NASA seeks FAMU students for recruitment


A NASA official said Florida A&M’s students are ideal for internships, fellowships and scholarships at the agency.

“We have some great students that come from here,” said Josephine Pereira, recruitment manager for Nassau County Space Center and Pathways Internship program.

Deonte and Gerard [former FAMU graduates working at NASA] are doing well. When that happens, managers say, “I need more students like that. When somebody is doing well, we keep coming back to that school.”

For more than two years, NASA has offered co-op programs such as its Pathways Internship Employment Program (IEP) for interested students and college graduates.

Every seat was filled and people were standing as students and faculty gathered in the President’s Dining Room Tuesday to meet with NASA employees for an informal question and answer reception. The meeting was one day out of a weeklong campus event to recruit FAMU students.

Once the reception began, a panel of guest speakers who were FAMU alumni discussed their journey from college graduates to a career working for NASA.

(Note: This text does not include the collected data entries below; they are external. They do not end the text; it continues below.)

Computed values

1. double perovskite La2MnFeO6 (P2_1/c): DFT (r2SCAN) maximum local spin moment 4.020 Bohr magnetons
2. CoNiTi2O6 (R3), +1.5% uniaxial strain along [0001]: DFT (PBE) maximum local spin moment 2.428 Bohr magnetons
3. MnI2 (C2/m): DFT (PBEsol) maximum local spin moment 4.351 Bohr magnetons [experiment: MnI2 (CdI2 type, P-3m1): ordered moment = 4.6 μB (for Mn, helimagnetic phase)]
4. Li2VSiO5 (P4/nmm): PBE+U maximum local spin moment 1.030 Bohr magnetons [experiment: ordered moment = 0.55 μB (powder, for V, 1.5 K, polarised neutron diffraction)]
5. Ni3SO6 (R-3): PBE+U maximum local spin moment 1.770 Bohr magnetons
6. CuFeHf2O6 (R3): hybrid DFT (HSE06) maximum local spin moment 4.082 Bohr magnetons
7. TiV3O8 (Pmm2): PW91 maximum local spin moment 1.023 Bohr magnetons
8. Zr5FeSb3 (P63/mcm): DFT (PBE) maximum local spin moment 1.600 Bohr magnetons
9. Fe4OF7 (Pc): PBE+U maximum local spin moment 4.310 Bohr magnetons
10. Sr2LaRuO6 (R-3), +3% biaxial strain in the (11-20) plane: DFT (PBE) maximum local spin moment 1.565 Bohr magnetons, E_strained − E_unstrained 14.24 meV/atom, average in-plane normal stress (+ tensile, − compressive) 4.846 GPa
11. Ce2AsO2 (I4/mmm): SCAN maximum local spin moment 0.534 Bohr magnetons
12. RbMgFeF6 (Imma): PBE+U maximum local spin moment 4.430 Bohr magnetons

“I’m a supervisor and really enjoy my job,” said Gina Henderson, Ph.D., a branch chief in the systems engineering division at NASA and the first graduate with a master’s degree from FAMU’s engineering school. “You can get high on the branch chain and still get to interact with other engineers.”

After twenty years, Henderson is now at the peak of her career at NASA and plans to continue the momentum, although people usually retire at 30 years she said.

Amber Ervin, a third-year computer science student from Miami, interned at the Kennedy Space Center through the Solar Program and said actually working at the workforce was her best experience.

“At NASA you learn a lot,” Ervin said. “We were able to go into the astronaut quarters where we got to meet astronauts and go into the PAB, Physical Assembly Building, where they make the shuttles and the rockets.”

Deonte Carpenter, a marketing specialist at NASA and former marketing major at FAMU, encouraged students to expand on NASA’s Solar Program initiatives because he believes in building generational wealth among college students who struggled financially and mentally with goals of a successful career after graduating like he did.

”Ever since I stepped foot on this campus, I had to work hard with three jobs,” Carpenter said. “I was in the band, SBI and it was difficult to balance all of that. When I have children, I want it to better for them so they can launch themselves from my success. I don’t want to be rich, but I want to be wealthy, and NASA is helping me do that.”

The majority of students who attended the event were from business and engineering schools, but Carpenter said NASA affords unique opportunities to students in a wide range of majors.

“It doesn’t matter if you’re a budget analyst, a photographer or a carpenter,” Carpenter said. “Everything you do at your job affects somebody else’s job, which affect the mission.”

The goal of NASA’s co-op programs is to initiate and produce the best students once they complete the program.

“We want your professors to say, ‘Wow, that NASA experience really did make her a better student,’” Pereira said.